Ecologies of ethical expertise: polycentricism, pluralism and advisory bodies in contexts of policy uncertainty  
Jessica Pykett (University of Birmingham) Marija Antanaviciute (University of Birmingham) Beatrice Dippel (University of Bielefeld) Warren Pearce (University of Sheffield) Holger Straßheim (Bielefeld University) Inga Ulnicane (University of Birmingham)

Paper short abstract:

We examine how ethics advice is sought and provided in Australia, Germany and the UK. Often overlooked in STS research, we argue that how governments use national ethics committees and what forms of ethical expertise are present are central to understanding their role in societal transformations.

Paper long abstract:

We report on the ESRC Ethics and Expertise project examining the seeking and provision of ethics advice at a national level in Australia, Germany and the UK. Existing research has explored the effectiveness, de/politicisation and deliberative aspects of national ethics bodies, but they are often a neglected aspect of science and technology studies. This is despite the potential contribution of STS for understanding epistemic communities, problematising distinctions between facts and values, and unpacking the relationship between technocracy and decision-making.
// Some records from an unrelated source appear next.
| Formula | Space group | Case | measured | Theory | Remark | Result |
|---|---|---|---|---|---|---|
| delta′-SrSiO₃ | - | - | - | HSE06 | - | computed least direct gap 6.53 eV; computed band gap with spin-orbit coupling 6.51 eV |
| Rb2ThMo3O12 | C2/c | - | - | an optimally tuned hybrid with spin-orbit coupling | - | computed band gap 6.13 eV |
| orthorhombic Bi₂TiO₅ | Cmc2₁ | - | - | r2SCAN+rVV10 | - | hole mass in the heaviest direction 6.00 mₑ; holes' distance to the next band at their edge 0.28 eV; holes' least distance to the next band, among the states near their edge 0.16 eV; distance from the holes' edge to the other spin's 0.00 eV |
| monoclinic Cu₂Al₂TeSe₃ | C2 | (101) face | - | r²SCAN | - | surface energy 0.47 J/m² |
| γ-FeO(OH) | Cmc2₁ | (061) face | FeO(OH) (lepidocrocite (γ), Cmcm): mean surface energy 0.62 J/m² (surface enthalpy, unhydrated surface) | r2SCAN+U | - | surface energy 0.71 J/m² |
| Cu3Au-type Zr₃In | - | - | - | r2SCAN+rVV10 | - | density 7.31 g/cm³; energy above competing phases -44 meV/atom; cohesive energy 5.43 eV/atom; states at Fermi level 0.69 per eV per atom |
| Cd2Sn2Sb3As | C2 | - | - | Boltzmann equation in r2SCAN+rVV10 | - | share of the lattice thermal conductivity that is tunnelling between modes at 300 K by the Boltzmann equation in r2SCAN 1.71 %; mean width of the phonons, as a share of their frequency, at 300 K by the Boltzmann equation in r2SCAN 1.98 % |
| tetragonal LaNi₄P₃ | P4/mmm | - | - | PBEsol | - | density 6.88 g/cm³; energy above competing phases 72 meV/atom; states at Fermi level 0.80 per eV per atom |
| rhombohedral Ba₈AuN₄ | R3̄m | - | - | Eliashberg theory (on r2SCAN's linear response, with PBEsol's spin-orbit correction) | - | Sommerfeld coefficient γ in r2SCAN, with any correction for spin-orbit coupling 10.03 mJ/(mol K²); superconducting temperature by anisotropic Eliashberg theory in r2SCAN, with any correction for spin-orbit coupling 0.0 K; electron-phonon coupling λ 0.16; superconducting temperature by isotropic Eliashberg theory 0.0 K; product of λ and the phonons' mean square energy in r2SCAN, with any correction for spin-orbit coupling 62 meV²; logarithmic mean energy of the phonons that couple in r2SCAN, with any correction for spin-orbit coupling 10.5 meV |
| AlTe | P63/mmc | - | - | HSE06 | - | magnetic moment 0.00 μB per atom |
| Cu2MgSiSe2S2 | C2 | - | - | r²SCAN | - | shear modulus 29 GPa; Young's modulus 77 GPa |
| MgHg2Se3 | Imm2 | temperature: 900, bands: hse06, carriers: electrons, doping: 19 | - | perturbation theory (r2SCAN) | - | electronic permittivity, as AMSET was given it 8.3 |
| monoclinic Hf₅N₂ | C2/c | (112) face | - | r²SCAN | - | surface energy 2.06 J/m² |
| chalcopyrite ZnSnP2 | I-42d | temperature: 900, bands: hse06, carriers: electrons, doping: 19 | - | r2SCAN's bands fitted to HSE06's (with spin-orbit coupling) | - | band gap of the bands used, in HSE06 with spin-orbit coupling 1.66 eV |
| cubic La₆PrTe₈ | Fm3̄m | - | - | r2SCAN, with independent particles | - | film's extinction coefficient k at 365 nm 0.70; film's refractive index n at 365 nm 2.75 |
| GeSi2O6 | C2/c | - | - | r²SCAN | - | lattice thermal conductivity along a at 300 K by the Boltzmann equation in r2SCAN 4.93 W/(m K); lattice thermal conductivity along b at 300 K by the Boltzmann equation in r2SCAN 2.78 W/(m K); lattice thermal conductivity along c at 300 K by the Boltzmann equation in r2SCAN 4.41 W/(m K); free path beyond which half of the heat is carried at 300 K by the Boltzmann equation in r2SCAN 6.5 nm; mean lattice thermal conductivity with one isotope of each element at 300 K by the Boltzmann equation in r2SCAN 4.04 W/(m K); share of the heat-carrying phonons' scattering that is by four-phonon collisions at 300 K by the Boltzmann equation in r2SCAN 30.1 % |
| Ba2N | R-3m | - | - | optB86b-vdW | - | magnetic moment 0.00 μB per atom |
| chalcopyrite-type CuPN₂ | - | - | - | r2SCAN's bands fitted to HSE06's (with spin-orbit coupling) | - | band gap of the bands used, in HSE06 with spin-orbit coupling 3.26 eV |
| trigonal SrPdTeO₆ | P3̄1c | temperature: 600, bands: hse06, carriers: electrons, doping: 19 | - | strained cells' levels (r2SCAN, without spin-orbit coupling) | - | electrons' deformation potential 3.3 eV |
| stannite Cu₂HgGeTe₄ | I4̄2m | - | density 6.783 g/cm³ (stannite, 300 K, X-ray) | HSE06 | - | computed least direct gap 0.42 eV; computed band gap with spin-orbit coupling 0.18 eV; density 6.56 g/cm³; energy above competing phases -13 meV/atom |
| monoclinic Pb₂MgUO₆ | P2₁/c | wavelength: 193, thickness: 2000, diameter: 80, bias: 5, gap: HSE06, bands: hse06 | - | a photodiode's simulation (drift-diffusion, with HSE06's gap and carriers and r2SCAN's spectrum) | - | photodiode bandwidth 0.89 GHz; quantum efficiency at 193 nm 100 %; bandwidth-efficiency product 0.89 GHz; saturation current density 370.4 A/cm² |
| tetragonal LiRhPb₄ | I4/mcm | - | - | r2SCAN+rVV10 | - | magnetic moment 0.00 μB per atom |
| trigonal BaMg₂P₂ | P3̄m1 | temperature: 300 | - | Boltzmann equation in PBEsol | - | mean lattice thermal conductivity at 300 K by the Boltzmann equation in PBEsol 5.77 W/(m K); lattice thermal conductivity in its worst direction at 300 K by the Boltzmann equation in PBEsol 4.87 W/(m K); ratio of the best direction's lattice thermal conductivity to the worst's at 300 K by the Boltzmann equation in PBEsol 1.28; mean width of the phonons, as a share of their frequency, at 300 K by the Boltzmann equation in PBEsol 1.30 %; share of the lattice thermal conductivity that is tunnelling between modes at 300 K by the Boltzmann equation in PBEsol 1.00 % |
| cubic DyFeO₃ | Pm3̄m | - | DyFeO3 (Pnma): band gap 2.1 eV (nanostructure) | r2SCAN+U | 4f levels left out | computed least direct gap 2.70 eV |
| orthorhombic SrYScTe₄ | Pnma | - | - | r²SCAN | - | volume 32.9 Å³ per atom |
| rhombohedral Dy₉B₅S₂₁ | R3 | - | - | r²SCAN | - | bulk modulus 74 GPa |
| cubic NaPb₇ | Fm3̄m | - | - | Eliashberg theory (on r2SCAN's linear response, with PBEsol's spin-orbit correction) | - | coherence length without defects in r2SCAN, with any correction for spin-orbit coupling 33 nm; product of λ and the phonons' mean square energy 51.7 meV²; logarithmic mean energy of the phonons that couple in r2SCAN, with any correction for spin-orbit coupling 4.5 meV |
| rhombohedral Ba₃Sc₄O₉ | R3̄c | - | - | r²SCAN | - | formation energy -3.52 eV per atom |
| tetragonal Ti₄NbIn₃ | P4/mmm | - | - | r²SCAN | - | formation energy -0.22 eV per atom |
| orthorhombic CsEr₂Cu₃Se₅ | Cmcm | - | - | r²SCAN | 4f moments left out | magnetic moment 0.00 μB per atom |
| orthorhombic CaRu₂IrB₂ | Cmmm | - | - | r²SCAN | - | formation energy -0.43 eV per atom |
| orthorhombic Zr₂TiN₃ | Immm | - | - | a calculation of the electrons' pair interaction (RPA screening on LDA's bands, with Morel-Anderson retardation) | - | Coulomb repulsion μ* for phonons of 25 meV 0.11 |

As such the organisational practices and role of specialist ethics advisory committees and national ethics bodies should be of central interest. Yet it is sometimes argued that ethics committees change nothing and serve a purely symbolic function. How they are governed, how they navigate what counts as an ethical moment in policy-making, and how they interact with policy makers and publics are our key concerns. There have been calls to focus on the distinctive normative form of ethical expertise, the limits to democratising expertise and to rethink what decision-makers and public should expect from ethics bodies (Poort and Bovenkerk 2016: 271). Here we consider these debates in light of the problematisation of expertise coming in contrasting ways from both decades of STS research and a growing contemporary public distrust in experts. How governments use ethics committees and what forms of ethical expertise (bioethics, speculative, dialogic, solidaristic, decolonial?) are present are both central to understanding these issues, and for rethinking their role in societal transformations.